Oliver Double’s Getting the Joke, an extensive and approachable book, is both a “how-to” manual and a homage to the work of many stand-up artists from the United States and UK. The book is divided into four sections, all useful on their own or in conjunction with one another. The first section consists of twenty-eight short, conversational chapters. These chapters break down the many nuances of stand-up through performance analysis, interviews with comedians, and Double’s personal experience as a comic. The second section provides an appendix of writing and performance exercises that Double has found to be successful in the stand-up courses he teaches at Kent University. The third section of the book is a glossary of comedians, giving a brief description of each artist’s career history and comedic persona. The final section of Getting the Joke is a detailed bibliography of books, articles, interviews, live performances, and recorded stand-up performances.

In his introductory chapter, Double contends that the typical manual of stand-up comedy often misses important contextual and historical information that aid comics in becoming fully entrenched in the art form. The book begins with his musings on the elusive definition of stand-up comedy, asserting that beyond “telling jokes,” stand-up consists of three elements: personality, direct communication, and present tense. These elements support Double’s claims that stand-up is a uniquely audience-dependent genre of performance, and that comics’ development require learning how to interact with myriad environments. Albeit succinct though notable is Double’s review of the history of stand-up comedy in the United States and UK. He traces the overlapping origins of the performance form to nineteenth-century vaudeville and music hall performances.

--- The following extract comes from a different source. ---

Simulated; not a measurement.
{"formula": "La2Ir3Sn5", "space_group": "Cmc2_1", "property": "Bader charges", "method": {"name": "r²SCAN, with Bader's analysis of the density", "program": "our DFT code", "known_error": "In our tests on over 100 crystals, our DFT code's and VASP's mean charges of an element differed by 0.01 e in the median, and by about 0.3 e at most, in perchlorates, where our DFT code's match a calculation with all the electrons."}, "notes": ["Sites are numbered by element in the order of the structure's list, and are given only where an element's atoms differ by 0.05 e or more.", "A Bader charge is not an oxidation state: in a salt it's usually smaller, and in an alloy it also counts how the atoms share the space.", "Our own script averages the atoms' charges, and gives any maximum of the density on a bond between two like atoms of a non-metal or metalloid to those atoms.", "Electrons between the atoms, as in an electride, count as an atom's unless the density has a maximum there.", "The values leave out spin–orbit coupling."], "caution": "The crystal's structure or ground state is in some doubt; see the notes after the results.", "structure": {"cell": {"a": 4.527, "b": 26.799, "c": 7.356}, "sites": [["La", "4a", 0, 0.0244, 0], ["La", "4a", 0, 0.3272, 0.0278], ["Ir", "4a", 0, 0.1068, 0.7462], ["Ir", "4a", 0, 0.2766, 0.5353], ["Ir", "4a", 0, 0.4484, 0.7828], ["Sn", "4a", 0, 0.0968, 0.3745], ["Sn", "4a", 0, 0.2059, 0.8264], ["Sn", "4a", 0, 0.2104, 0.2441], ["Sn", "4a", 0, 0.3779, 0.4962], ["Sn", "4a", 0, 0.4508, 0.1627]], "relaxed_in": "r²SCAN", "starting_structure": "a calculated one from the Alexandria database"}, "values": {"mean_charges_e": {"La": 1.48, "Ir": -1.48, "Sn": 0.3}, "charges_of_unlike_sites_e": {"Ir1": -1.51, "Ir2": -1.43, "Ir3": -1.5, "Sn1": 0.22, "Sn2": 0.41, "Sn3": 0.19, "Sn4": 0.44, "Sn5": 0.21}, "mean_basin_volumes_Å3": {"La": 21.1, "Ir": 25.1, "Sn": 21.1}}, "ground_state": {"method": "r²SCAN", "program": "our DFT code", "energy_above_hull_meV_per_atom": 0, "magnetic_order": "none"}, "notes_on_the_results": {"notes": ["The remaining notes are on the crystal's structure and ground state.", "Learned potentials relaxed some other structures of this formula and put them higher, and DFT didn't calculate them, so one may still be lower."]}, "run_times": {"this_property": ["Our DFT code, r²SCAN single point with Bader charges (20 atoms, 288 k-points): 97 s on 16 vCPUs (Intel Xeon)."]}}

This kind of attention to history and the larger elements of comedy make this text a useful classroom guide insofar as Getting the Joke debunks notions that comedians are simply “born” with the ability to make audiences laugh. Double, then, refuses to dilute stand-up to straightforward joke-telling, and instead elucidates historical lineages alongside the skills imperative to develop a fully formed stand-up routine.

In the first section of the book, he also attempts to understand how comics craft their personas, approach politics and history, and use or reject joke-telling conventions. The chapters, quick and easy to digest, address concrete challenges of stand-up, such as how to deal with hecklers. However, Double also calls attention to more abstract and subtle components of comedy, such as the “energy exchange” to which comics must be attuned in order to handle both the difficulties and thrills of this risky performance form. One of the distinct pleasures of reading this book is how he weaves his theories of humor alongside the voices of stand-up comedians. In fact, I would argue that Double forwards both performance material and testimonies from comics as those that guide his assertions. In this sense, this volume works not only as a handbook for students, but also as an archive of popular stand-up comics from both the United States and UK.

The appendix for teaching stand-up provides practical performance, writing, and character-development exercises that would similarly be useful for many kinds of performance-based courses. Each activity gives explicit instructions under the heading “How it’s done,” and follows with “What it’s for.” Double emphasizes that these are not meant to necessarily be funny, that the comedy “should gently grow out of the activities rather than being forced into life” (459). Rather that creating instant jokes, the exercises are meant to bring students’ best performance qualities to the forefront and teach them how to manage and refine the art of stand-up. The appendix is a creative and useful section for any instructor seeking to find new ways to integrate comedic performance and writing into their classroom.